NCAA sanctions four AAU programs for association with a sports agency
In an unprecedented move by the NCAA, three AAU programs have been banned from taking part in NCAA certified events this month and a fourth sanctioned due to an alleged association with a sports agent.
The Florida Rams, New England Playaz, Worldwide Renegades and SEBL Elite All-Stars have been told that coaches who have been found to associate with ASM Sports agency (run by Andy Miller) are prohibited from having any contact with the program or its players.
In the case of the Rams, Playaz and Renegades that means a revamping of their coaching staffs, and they won’t be allowed to play under the same name (or organization) either this month.
NCAA bylaw 13.18-(h) states that no non-scholastic program that is associated with sports agents is allowed to participate in an NCAA sanctioned event.
According to the NCAA it obtained emails in which Miller implored the four individuals, TJ Gassola (NE Playaz 17U and 16U), Matt Ranker (Florida Rams 17U and 16U), Desmond Eastmond (Worldwide Renegades 17U, 16U and 15U) and Tony Edwards (SEBL Elite 17U and 15U) to recruit top draft picks to the ASM Sports agency.
It doesn’t take a genius to figure out that this is a no-no.
With July having three five-day open evaluation periods (coaches can watch prospective student-athletes play) this ruling may be seen as a big deal.
But a closer look at the NCAA’s ruling reveals that this should not have much of a negative impact on the players currently with these four programs.
Could this open up a “free agency” period of sorts, especially with players such as 2013 phenoms Brannen Greene (Kansas commit), Kasey Hill (Florida commit) and Chris Walker (all three are Florida Rams) and 2015 big man Jarred Reuter (New England Playaz) being among the affected?
That’s certainly possible but the NCAA also left open the door for these teams to play together (under a different name), provided that they’re able to prove that the coaches found to be associated with ASM Sports are no longer a part of the program.The rules established for players in the programs associated with Gassnola, Ranker and Eastmond are as follows:
1. The new team cannot operate under the same team name previously used by one of the impacted teams.
2. The new team cannot use uniforms, gear or equipment that were the property of or used by one of the impacted teams.
3. The new team could not be coached by an individual previously identified as a coach or administrator with one of the impacted teams or the involved nonscholastic organization.
4. Gassnola, Eastmond and/or Ramker cannot be involved with the team in any capacity, including but not limited to:
a. Traveling with the new team or staying in the same lodging facility as the new team.

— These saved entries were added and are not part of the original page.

1. interface of Al$_{0.625}$In$_{0.375}$P with GaSb$_{0.375}$P$_{0.625}$ (substrate: GaAs(001)): ML-HSE06 + SOC (remark: this method failed a lab check) barrier height for holes going from the first layer to the second layer -1.08 eV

{"formula": "Cd2Mn(AsO4)2", "sg": "No. 2", "xc": "ML-r2SCAN+U shifted to the HSE06 gap", "Abbe number": 32.6}
{"formula": "C2H8Cl3RuN", "sg": "No. 15", "xc": "ML-r2SCAN+rVV10", "band gap pressure coefficient [meV/GPa]": -11}
{"formula": "ZrFe4Co6BiPt5", "sg": "No. 123", "xc": "ML-DFT-r2SCAN", "Poisson's ratio": 0.330}
{"formula": "Sc-Rh-Ga compound ScRhGa3", "sg": "No. 62", "xc": "ML-DFT-r2SCAN", "ρ_0 × λ [×10⁻¹⁶ Ω m²]": 18.9}
{"formula": "iridium gallium silicide (Ir2Ga2Si)", "sg": "No. 60", "xc": "ML-DFT-r2SCAN", "reflectance (λ = 450 nm) [%]": 40.7}
{"formula": "Cs3In2P3Se6S4", "sg": "C2/m", "xc": "ML-r2SCAN and r2SCAN+rVV10", "birefringence": 0.229}
{"formula": "C10H14Cl2N2O2Os", "sg": "No. 2", "xc": "ML-r2SCAN+rVV10 shifted to the HSE06 gap", "estimated excess of the optical onset over the energy gap [eV]": 0.048}
{"formula": "Ba2Hg2N2S", "sg": "No. 12", "xc": "ML-r2SCAN+rVV10 shifted to the HSE06 gap", "estimated excess of the optical onset over the energy gap [eV]": 0.323}
{"formula": "Ca3Fe12Co2Si18Ni4", "sg": "No. 129", "case": "point defect V_Ca^0, Ca-rich limit", "xc": "ML-DFT-r2SCAN", "Δμ_tot [μ_B]": 0.01}
{"formula": "K8W3S7", "sg": "R-3", "case": "Gd on W's site", "xc": "ML-r2SCAN with HSE06 band edges", "remark": "further charges may be stable; 4f levels left out", "(+/0) donor level below the conduction band [eV]": 1.28}
{"formula": "zirconium zinc selenide (ZrZn2Se)", "sg": "No. 123", "xc": "ML-DFT-r2SCAN", "remark": "probably metallic, and in good metals electrons carry most of the heat", "amorphous limit of the lattice thermal conductivity [W/m·K]": 0.800}
{"formula": "YO3Al9", "sg": "No. 155", "xc": "ML-DFT-r2SCAN", "tensile modulus [GPa]": 131}
{"formula": "Sn5H4CoGaO3P", "sg": "No. 14", "xc": "ML-r2SCAN+rVV10", "electron DOS effective mass [m_0]": 1.58}
{"formula": "Ra5NiO6", "sg": "C2/m", "case": "(111) surface, from the bulk band edges", "xc": "ML-DFT-r2SCAN", "CBM depth below vacuum [eV]": 1.20}
{"formula": "C30H30Sm2N2O16", "sg": "Cmcm", "xc": "ML-r2SCAN+rVV10", "cell volume per atom [Å3/atom]": 9.93}
{"formula": "CsCu2TaS4", "sg": "Ama2", "xc": "ML-r2SCAN+rVV10", "atomization energy per atom with SOC [eV per atom]": 4.67}
{"formula": "MnPSe4", "sg": "No. 12", "xc": "ML-r2SCAN+rVV10", "gravimetric heat capacity at constant volume (298 K) [J/(g K)]": 0.347}
{"formula": "ZnBe2SeS2", "sg": "Cmc21", "case": "Te on S's site", "xc": "ML-r2SCAN, against HSE06's band edges", "depth of the deepest CTL from the closest band edge [eV]": 0.63}
{"formula": "Bi4As2O11", "sg": "No. 8", "case": "point defect N_O, in the growth limit that most favours this defect", "xc": "ML-r2SCAN with HSE06 band edges", "remark": "further charges may be stable", "formation energy E_f of the defect with charge +2 for a Fermi level at the top of the valence band [eV]": 1.64}
{"formula": "La4In4O10NF", "sg": "No. 6", "xc": "ML-DFT-r2SCAN", "vib. free energy (600 K) [meV atom⁻¹]": -87}
{"formula": "Rb2CaTi2Cd3Si2As8", "sg": "No. 31", "xc": "ML-DFT-r2SCAN", "elastic constant C66 [GPa]": 22.0}
{"formula": "W-Cu compound WCu", "sg": "No. 166", "case": "point defect V_W^0, W-rich limit", "xc": "ML-DFT-r2SCAN", "Δμ_tot [μ_B]": 0.00}
{"formula": "strontium hafnium oxide (SrHf15O31)", "sg": "No. 1", "xc": "ML-DFT-r2SCAN", "energy distance from the lowest conduction band to the next [eV]": 0.12}
{"formula": "CaPtTeO6", "sg": "No. 149", "xc": "ML-DFT-r2SCAN", "largest longitudinal piezoelectric voltage constant [mV m/N]": 20}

b. Involvement after July 5, 2012, in providing or arranging transportation, meals or lodging for the new team.
c. Communication with or interaction with anyone associated with the new team during a certified event. “During a certified event” is defined as from the time the team departs home base for travel to the event through the team’s return home from the event.
As for Tony Edwards (SEBL Elite 17U and 15U) these are the things that must happen in order for the affected SEBL players to compete together:
1. Traveling with the teams or staying in the same lodging facility as the teams.
2. Communication with or interaction with anyone associated with the team during a certified event. “During a certified event” is defined as from the time the team departs home base for travel to the event through the team’s return home from the event.
Essentially some parents (or others) will need to step up as no one associated with these programs (with the exception of SEBL, who simply has to eliminate Edwards from the picture) will be allowed to coach the “new” teams should they decide to go this route.
So who ultimately pays the price here?
While the highly-touted players will remain on the radar of most coaches, July is that last chance for a few months for players who aren’t in that category to go out and earn a scholarship.
Those who already hold multiple offers simply have to worry about who they’ll play with.
But for the kids and their families who are still in search of those looks this is an inconvenience they don’t need.
And judging by the NCAA’s statement it’s an inconvenience they played no role in either, so it’s good to see that they’re not punishing those who had no role in the alleged wrongdoing.